Communique that Hit Bulls-eye



There have been multiple calls for political inclusiveness, but more often than not they have remained just that. But the recent communique by the Oromia People’s Democratic Organisation (OPDO) seemed to have some sincerity to it for it found acceptance even with opposition members based overseas. It called for dialogue that would stretch across the political sphere.


After a series of meetings between the leadership within the Oromia People’s Democratic Organisation (OPDO), it was decided to make several requests to members of the Ethiopian communities. It included those who live outside the country to come and work together, the target being “saving Ethiopia”.

The request was at first taken as a normal elevation of gimmicks designed to fool protesters. But the assessment meeting was not a framed drama or gimmick. No, it happened to be an unexpected call that targets serious demands.

The unexpected call made by the leaders of the regional states was not akin to the one made by the Ethiopian People’s Revolutionary Democratic Front (EPRDF), who have not been great at keeping their promises. It was a well-intentioned call which also invited all those members of the community.

What made it unique was that it addressed a larger audience, and showed a will to reform for the better. It was made in a very distinct presentation, in an orderly manner to include all people from all walks of life. The Communique was well articulated and respectfully communicated in a way that seemed like it was too good to be true.

The interesting part of it all was the resolution to work for national peace and unity. A similar declaration that has been reiterated by the ruling coalition, there is more sincerity in the effort by OPDO in that the leaders have already started mapping the right path to reform. That path is dialogue, even with those that have become too alienated and have chosen to close down roads.

The Communique is the sort of achievement that shows maturity within the leaders, despite the length of time they have been in office. They seem to have understood that without a vibrant opposition party, there can be little in the way of democracy. The Communique had understood that a means of creating the needed transparency and accountability in the equitable distribution of wealth is, as Prime Minister Hailemariam Desalegn put it, widening the political space.

It is a pity that such offers are made in the face of the actual reality, after lives have been lost and properties have been destroyed. It has been at least a couple of years now since embassies have been issuing travel warnings on-and-off and investor confidence has been coming down. Imagine the amount of loss that has been incurred within these years.

But, of course, it is better late than never. Ethiopia is not the first country where public discontent has brought about political unrest. And with the Arab spring not that far long ago, we are well versed in the sort of disaster that can arise if things are left unattended, or if leaders show no will to change their ways.

The Communique received a warm reception by the opposition, even those based overseas. But just last week, towns in the Oromia Regional State undertook a three day long sit-in. The current state of affairs in Ethiopia could be the opposite of the calm before the storm, where influential opposition leaders that were released recently could work hand in hand with the government to make things better.

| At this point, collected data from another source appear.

Relaxed structures from a DFT study of interstitial H near the interface of amorphous HfO2 on amorphous In3GaZn2O8

They can include metastable forms and reference structures, such as a clean host or a free molecule. Learned potentials proposed many of the starting structures, and made any amorphous part.

A periodic cell (Ga10HHf40In30O160Zn20, charge -1), relaxed in r2SCAN:
261
Lattice="11 0 0 0 11 0 0 0 26.6804" pbc="T T T"
O 4.305 5.619 0.265
In 1.77 9.236 0.277
O 5.113 10.877 0.435
Ga 0.827 4.084 0.708
O 3.579 8.23 0.653
O 10.452 5.369 0.816
Zn 5.103 1.782 1.046
In 9.623 1.827 0.952
O 0.434 7.747 1.083
O 6.978 5.3 1.443
O 7.334 9.628 1.455
O 8.886 7.351 1.604
Zn 6.962 7.495 1.702
In 9.688 9.372 1.794
O 0.539 2.63 1.88
O 0.76 10.175 1.902
O 1.927 5.036 1.96
In 4.804 9.532 2.043
In 3.697 6.438 2.056
In 1.788 0.974 2.229
In 8.884 5.242 2.308
Zn 7.265 0.322 2.442
O 3.562 2.146 2.352
Ga 0.768 6.464 2.404
O 9.255 0.354 2.459
O 6.368 2.186 2.54
Zn 5.966 4.064 2.498
O 9.101 3.171 2.728
O 5.343 7.611 2.784
O 3.133 10.427 3.019
O 2.183 7.337 3.237
Zn 3.029 3.777 3.302
O 4.601 4.993 3.454
O 10.546 5.847 3.632
O 5.791 10.662 3.606
Zn 4.348 0.954 3.798
In 1.591 9.203 3.821
O 10.323 9.042 3.892
Zn 7.762 2.413 3.969
In 10.962 3.459 3.974
O 0.704 1.304 4.216
O 7.902 5.598 4.215
In 9.989 0.086 4.543
In 5.75 6.55 4.686
In 9.264 7.346 4.685
O 1.871 3.849 4.837
O 7.283 8.063 4.824
O 8.034 0.657 4.928
O 3.546 1.388 5.444
In 6.667 9.893 5.394
O 7.047 3.073 5.662
O 9.782 3.674 5.66
Ga 8.076 4.642 5.847
O 3.872 6.866 5.768
O 1.899 9.116 5.88
In 1.573 1.397 6.201
In 2.612 5.223 6.243
O 6.313 5.459 6.361
O 4.769 9.689 6.416
O 10.767 0.105 6.528
O 9.876 8.007 6.561
Ga 3.43 8.403 6.663
Ga 4.263 0.426 6.853
In 7.652 1.429 6.945
Zn 5.487 3.557 6.863
Zn 0.327 9.211 6.996
O 7.531 10.355 7.239
O 5.587 1.548 7.423
O 8.789 5.368 7.442
O 3.803 4.158 7.523
O 0.993 5.582 7.451
In 10.541 4.031 7.689
O 2.728 0.407 7.843
O 0.858 2.357 7.949
Ga 9.119 7.116 7.937
O 9.074 2.333 8.107
Zn 6.462 6.023 8.162
O 3 8.09 8.483
In 10.35 0.602 8.569
O 6.358 4.041 8.796
O 7.523 7.597 8.763
O 0.549 9.761 8.898
Zn 1.384 6.692 8.996
In 7.05 9.726 9.136
O 10.375 7.039 9.285
Zn 5.419 1.316 9.42
Zn 2.118 2.076 9.392
In 2.659 9.988 9.449
In 4.354 4.446 9.559
O 4.918 10.395 9.625
O 7.282 1.143 9.743
In 8.022 3.336 9.779
O 10.033 4.268 9.818
O 5.335 6.388 9.763
O 9.099 10.036 9.76
O 4.005 2.447 9.923
O 2.676 5.639 10.186
Ga 10.533 8.793 10.286
O 10.454 1.242 10.524
In 3.733 7.392 10.611
O 2.304 0.539 10.754
Ga 9.783 5.933 10.798
O 1.275 7.875 10.762
In 6.984 7.081 11.037
O 1.655 3.028 11.199
O 7.987 5.277 11.182
O 6.597 9.108 11.169
In 8.575 0.569 11.275
O 9.149 7.68 11.352
In 10.616 3.072 11.623
O 3.468 9.158 11.612
Ga 5.096 10.136 11.591
O 8.5 2.7 11.794
Zn 0.764 0.395 11.859
In 3.56 1.961 11.966
O 4.042 4.093 12.11
In 2.047 4.873 12.079
O 10.84 9.694 12.088
O 10.867 5.27 12.189
O 5.42 0.901 12.255
O 5.258 6.828 12.468
In 1.387 8.349 12.797
Zn 8.095 4.255 12.916
In 9.14 8.799 13.124
O 8.073 10.691 13.054
O 10.8 1.512 13.161
Ga 4.99 5.168 13.215
O 2.264 6.49 13.458
O 2.598 1.001 13.583
O 5.182 9.858 13.668
O 6.413 4.169 13.764
O 1.217 3.912 13.947
O 10.695 7.572 13.943
Zn 5.815 8.031 13.944
O 7.677 7.683 14.025
Hf 6.356 0.419 14.199
O 9.257 4.655 14.41
Hf 0.078 5.655 14.387
Zn 3.373 10.377 14.351
Zn 9.765 0.726 14.68
Hf 1.17 2.054 14.684
O 2.248 8.781 14.725
O 4.337 5.322 14.978
O 5.221 1.958 15.063
O 8.066 0.448 15.401
Hf 3.119 6.96 15.381
O 0.459 10.946 15.38
Zn 8.316 6.723 15.514
O 10.417 2.429 15.683
Hf 5.836 3.923 15.725
O 4.884 7.981 15.664
O 1.526 5.841 15.96
O 2.461 2.412 16.218
O 5.825 10.772 16.155
O 10.029 5.993 16.272
O 3.099 10.761 16.3
O 7.502 2.833 16.358
Hf 9.27 3.908 16.407
O 6.979 5.465 16.354
Hf 1.356 9.75 16.641
Hf 4.341 1.246 16.813
O 7.647 7.959 17.02
Hf 5.811 8.946 17.172
Hf 7.795 0.95 17.313
O 4.679 3.43 17.311
O 2.517 7.84 17.331
O 10.806 8.317 17.371
O 0.116 4.113 17.616
O 9.488 10.7 17.646
Hf 0.627 6.443 17.697
Hf 2.002 3.335 17.904
O 8.618 4.654 18.216
O 5.942 1.292 18.286
O 9.227 2.076 18.277
Hf 7.08 6.038 18.316
Hf 9.037 8.829 18.311
O 5.304 7.4 18.405
O 4.49 9.902 18.522
O 7.228 10.044 18.498
O 1.297 10.671 18.467
O 3.365 1.907 18.655
O 2.181 5.181 18.746
O 0.894 2.13 19.113
Hf 10.486 0.564 19.224
O 5.969 4.845 19.319
Hf 3.564 8.15 19.297
Hf 5.242 3.02 19.395
Hf 10.038 3.674 19.434
O 10.659 5.872 19.52
O 8.344 7.204 19.471
O 1.441 7.715 19.729
Hf 2.517 0.653 20.044
O 10.009 9.494 19.986
Hf 5.918 10.706 20.019
O 6.832 2.469 20.466
Hf 1.507 5.777 20.64
O 3.602 6.619 20.637
O 4.531 1.039 20.698
O 9.835 1.931 20.715
O 8.732 4.515 20.749
O 2.735 9.681 20.701
O 5.142 9.063 20.926
O 0.66 0.173 20.993
O 0.492 3.984 21.031
O 4.261 3.687 21.08
Hf 9.275 6.371 21.133
Hf 0.701 9.081 21.183
O 7.366 10.721 21.356
O 2.313 1.911 21.676
O 0.076 6.988 21.891
Hf 7.479 3.492 21.969
Hf 0.345 2.123 22.064
Hf 4.382 5.482 22.144
O 8.021 7.661 22.067
O 6.395 5.212 22.297
O 2.248 5.656 22.523
Hf 4.151 2.144 22.6
Hf 3.938 9.1 22.557
Hf 8.197 9.583 22.66
O 1.975 8.559 22.809
O 10.217 9.417 22.793
O 4.143 0.019 23.073
O 8.8 5.394 23.117
O 6.181 2.386 23.219
O 4.861 7.306 23.231
O 8.886 2.616 23.262
O 4.016 4.052 23.553
O 0.612 0.667 23.722
Hf 7.184 6.63 23.71
O 0.474 3.233 23.781
Hf 1.302 6.884 23.799
O 7.189 8.737 24.214
O 8.615 10.959 24.258
O 3.274 1.882 24.549
Hf 9.773 4.149 24.485
Hf 7.501 1.768 24.68
Hf 10.503 10.25 24.702
O 3.887 9.137 24.795
O 6.134 0.244 24.874
O 10.845 5.923 24.855
O 5.745 5.71 24.955
O 2.769 6.319 25.009
Hf 4.129 0.089 25.198
O 0.567 8.49 25.231
Hf 1.203 1.846 25.289
O 8.075 3.571 25.481
Hf 3.913 4.157 25.537
O 8.249 6.532 25.501
Hf 4.441 7.272 25.541
O 10.612 3.087 26.142
H 7.038 7.412 26.106
Hf 7.28 9.993 26.076
O 10.847 0.551 26.212
O 9.267 9.186 26.223
O 5.379 3.013 26.258
O 2.17 3.5 26.253
Zn 6.76 4.7 26.323
Hf 10.011 7.123 26.333
O 2.39 0.227 26.352
O 6.289 7.983 26.477
O 7.93 0.967 26.609

A periodic cell (Ga10HHf40In30O160Zn20, charge +1), relaxed in HSE06:
261
Lattice="11 0 0 0 11 0 0 0 26.6804" pbc="T T T"
In 1.702 9.259 0.278
O 4.377 5.762 0.447
O 5.041 0.068 0.531
O 3.444 8.261 0.719
Ga 0.845 4.101 0.753
H 5.286 5.586 0.756
In 9.627 1.832 0.942
O 10.498 5.402 0.921
Zn 5.09 1.937 1.111
O 0.359 7.817 1.131
O 6.901 5.321 1.407
Zn 6.906 7.512 1.491
O 7.444 9.659 1.472
O 8.832 7.337 1.56
In 9.623 9.405 1.785
In 1.9 0.972 1.95
O 0.616 2.629 1.929
In 4.814 9.554 1.943
O 0.694 10.245 1.894
O 1.938 5.136 1.952
In 3.578 6.611 2.224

The opposition members that were released included the likes of Bekele Gerba and Merara Gudina (PhD).

As the Communique’s message was meant for all Ethiopians, and those of Ethiopian origin, all must heed the call. It is a good indication that most opposition leaders have reacted positively to it, for it was a serious call made by leaders including Lemma Megersa. What remains now is to see how much of the call ruling coalition will take seriously and implement.

It is a notable fact that if there is one thing the past couple of years have taught us, it is that hollow promises will lead to further discontent. Economic growth by itself cannot bring the sort of peace the Oromia region needs. The government needs to understand why people migrate, and why people choose to go out on the streets. The ruling coalition needs to walk the talk on political inclusiveness, and widen the political space.